When one “publishes” an Org Export project, each file in the project
is copied to the destination directory and perhaps transformed in the
process (see Publishing in Org
Mode, OrgMode) The publication operation is determined by the
project’s :publishing-function
configuration item, which
defaults to org-html-publish-to-html
. This function, in turn,
invokes org-publish-org-to
with the html
back-end.
The details of the Org Export process are determined by the selected
back-end (see Exporting in Org Mode, Org
Mode). Of particular interest is the template
member of each
back-end’s translate-alist
attribute– this shall be a lisp
form that receives the abstract syntax tree for each Org Mode document
published and is responsible for returning the text to be written to
the output file (HTML, in our case)– this is where we emit our
microformats.
This leaves us with a quandry: how shall we support different post types? One option would be to implement it in the template function: have the template extract the post-type document property, figure-out what sort of post we’re publishing, and emit the corresponding HTML.

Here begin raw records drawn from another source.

First-principles data

formula & symmetry & functional & result & measured \\
\hline
monoclinic Bi₂CeLi₃Se₆ & C2/m, monoclinic & r2SCAN & cell volume per atom 25 A^3/atom & - \\
Ba$_{6}$Bi$_{2}$Al$_{12}$O$_{27}$ & R3, #146 & r2SCAN & theoretical E$_{g}$ 4.0 eV & - \\
RbPbBi & Imm2, #44 & r2SCAN+rVV10 & intraband plasma frequency 3.96 eV; RMS Fermi velocity 10.6 ×10⁵ m/s; ρλ 33.5 ×10⁻¹⁶ Ω m²; smallest intraband plasma frequency 0.41 eV; ħω_p (max) 4.86 eV; product of resistivity and electron mean free path along the most favourable axis 22.2 ×10⁻¹⁶ Ω m² & - \\
CsBCl$_{4}$ & P4$_{2}$/nmc, #137 & r2SCAN+rVV10 shifted to the HSE06 gap & long-wavelength limit of the optical refractive index n$_{∞}$ 1.62; ε$_{∞}$ 2.63; refractive index at a wavelength of 589 nm 1.64; zero-frequency electronic birefringence Δn(0) 0.001; refractive-index anisotropy at 589 nm 0.001; Abbe's number 58 & - \\
K$_{3}$HCl$_{2}$ & P$\bar{3}$m1, #164 & r2SCAN & E$_{g}$ (r2SCAN, no SOC) 4.24 eV & - \\
Sr$_{2}$BiPtO$_{6}$ & C2/m, #12 & HSE06 & largest magnitude of the magnetisation integrated over one Pt-centred atomic sphere 0.47 μ_B & - \\
trilithium niobate & C2/m, #12 & r2SCAN & average net Bader charge per Li atom 0.90 e; average net Bader charge per Nb atom 2.80 e; average net Bader charge per O atom -1.38 e & - \\
BaPt5Ga3 & Cmcm & r2SCAN & theoretical E$_{g}$ 0.0 eV & - \\
ZnCm6Si2S14 & P3 & r2SCAN & E$_{form}$ -1.8 eV atom⁻¹ & - \\
Y$_{2}$IrAu & Fm$\bar{3}$m, #225 & r2SCAN & colour parameter L* 70; a* 2; CIELAB b* 4; C* 4 & - \\
SrAgCuSe$_{2}$ & C2/m, #12 & r2SCAN & V$_{zz}$(Cu) 7.93 ×10²¹ V/m²; asymmetry parameter η of the Cu EFG tensor 0.30; Cu quadrupolar coupling constant C$_{Q}$ (absolute value) 42.2 MHz; highest NQR transition frequency for Cu 21.4 MHz & - \\
Cs$_{2}$RuO$_{2}$F$_{4}$ & C2/m, #12 & r2SCAN & electron DOS mass m$_{de}$ 12 m_0; effective density of states at the conduction band edge at room temperature 1.1e+21 per cm³; energy separation between the two lowest conduction bands 0.03 eV; effective mass of a hole (m*$_{h}$) 34 m_0; density-of-states mass m$_{d}$* for holes 30 m_0; VB effective density of states at room temperature 4.2e+21 per cm³ & - \\
Li3(SO3)(OH) & P21/m & r2SCAN with spin–orbit coupling & valence-band spin splitting 0.00 meV; linear-in-k valence-band spin-splitting parameter 0.00 eV Å; energy separation of the spin-split conduction bands 0.00 meV; spin-splitting coefficient α for conduction electrons 0.00 eV Å & - \\
Cs$_{4}$Pd(PO$_{4}$)$_{2}$ & P$\bar{1}$, #2 & r2SCAN shifted to the HSE06 gap & long-wavelength limit of the optical refractive index n$_{∞}$ 1.65; ε$_{∞}$ 2.73; refractive index at a wavelength of 589 nm 1.67; zero-frequency electronic birefringence Δn(0) 0.123; refractive-index anisotropy at 589 nm 0.143; Abbe's number 41 & - \\
YPd2Ge & Pnma & r2SCAN & minimum palladium–germanium bond distance d$_{min}$ 2.52 Å; minimum yttrium–germanium bond distance d$_{min}$ 3.00 Å & - \\
lithium hypomanganate & Pmn2$_{1}$, #31 & HSE06 & theoretical E$_{g}$ 3.5 eV & - \\
La4PtAu3 & Pmm2 & r2SCAN & bare conduction-electron plasma energy E$_{p}$ 4.17 eV; minimum Drude plasma frequency over polarization directions 3.82 eV; ħω of the lowest plasmon 11.86 eV; −ε$_{1}$/ε$_{2}$ at 633 nm 0.64; solar energy absorption of an opaque layer 40 %; luminous transmittance of a 10 nm thick film 44 % & - \\
Rb$_{5}$GeP$_{3}$ & Pnma, #62 & r2SCAN+rVV10 & ΔE(VB1–VB2) 0.00 eV & - \\
Cs$_{2}$CuI$_{3}$Br & Immm, #71 & r2SCAN+rVV10 & theoretical E$_{g}$ 0.0 eV & - \\
RbMoCl$_{6}$ & Cm, #8 & HSE06 & theoretical lowest direct bandgap 1.52 eV & - \\
MgGa$_{2}$Al$_{6}$ & C2/m, #12 & r2SCAN & optical reflectivity R at 450 nm 90 %; optical reflectivity R at 550 nm 90 %; optical reflectivity R at 633 nm 88 %; optical reflectivity R at 650 nm 87 % & - \\
Ca$_{2}$Au$_{4}$Al$_{3}$ & Cmce, #64 & r2SCAN & ρλ figure of merit along the worst transport axis 21.2 ×10⁻¹⁶ Ω m² & - \\
Sr3GaIrO7 & Cm & r2SCAN & E$_{form}$ -2.3 eV atom⁻¹ & - \\
FePd$_{3}$ & Imm2, #44 & r2SCAN & elastic shear modulus 49.9 GPa; modulus of elasticity 137 GPa; Poisson ratio 0.37; volumetric mass density 10.8 g/cm3; bulk modulus B 175 GPa; elastic anisotropy (universal index) 1.0 & FePd3 (atomically ordered cubic (Cu3Au type), Pm-3m): bulk modulus = 183 GPa (high-pressure powder neutron diffraction) \\
WMnIr6 & P4/mmm & r2SCAN & density of electronic states at ε$_{F}$ 0.57 per eV per atom & - \\
CsLuFeO$_{3}$ & Cmcm, #63 & r2SCAN+U & electron effective mass 0.92 m_0 & - \\
Sr2ZnSbAs & Cmc21 & r2SCAN+rVV10 shifted to the HSE06 gap & theoretical absorption onset relative to the band gap 0.30 eV; photon energy at which the direct absorption coefficient reaches 10 μm⁻¹ 2.17 eV; linear absorption coefficient (direct transitions, 589 nm) 9.4 per μm; limiting efficiency of a 0.5-micrometre-thick solar cell based on the direct absorption spectrum 20.5 % & - \\
manganese hexafluorozirconate & C2/m, #12 & r2SCAN+U+rVV10 & occupation n_3d per Mn atom 5.1; DOS-weighted average of E − E$_{VBM}$ over occupied Mn 3d states -1.71 eV; occupation n_4d per Zr atom 1.5; DOS-weighted average of E − E$_{VBM}$ over occupied Zr 4d states -5.29 eV; occupation n_2p per F atom 5.6; DOS-weighted average of E − E$_{VBM}$ over occupied F 2p states -4.23 eV & - \\
lutetium digermanate & P$\bar{1}$, #2 & r2SCAN & electron DOS mass m$_{de}$ 0.40 m_0; effective density of states at the conduction band edge at room temperature 6.3e+18 per cm³; energy separation between the two lowest conduction bands 1.31 eV; effective mass of a hole (m*$_{h}$) 4.3 m_0; density-of-states mass m$_{d}$* for holes 5.8 m_0; VB effective density of states at room temperature 3.5e+20 per cm³ & - \\
IrPd$_{2}$Zn$_{8}$ & Immm, #71 & r2SCAN & Im ε$_{inter}$ at ħω = 0.5 eV 43; Im ε$_{inter}$ at ħω = 0.75 eV 37; Im ε$_{inter}$ at ħω = 1 eV 30; Im ε$_{inter}$ at ħω = 1.25 eV 21; Im ε$_{inter}$ at ħω = 1.5 eV 17; Im ε$_{inter}$ at ħω = 2 eV 18 & - \\
Y2PdCu3Ge4 & P-4m2 & r2SCAN & minimum copper–germanium bond distance d$_{min}$ 2.34 Å; minimum palladium–germanium bond distance d$_{min}$ 2.48 Å; minimum yttrium–germanium bond distance d$_{min}$ 3.14 Å & - \\
Ti$_{2}$MoCo & Fm$\bar{3}$m, #225 & r2SCAN & net magnetization 0.0 μB/atom & - \\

Alternatively, we could implement it in the publication function– that is, have a different back-end for each post type. This is less convenient because you need to know the post type before the file is parsed (that is, all you’ve got at publication time is a filename).
So, let us define two Org Export projects, one for top-level pages on our site (home, about & so forth) and one for posts. The latter shall eventually support different post types.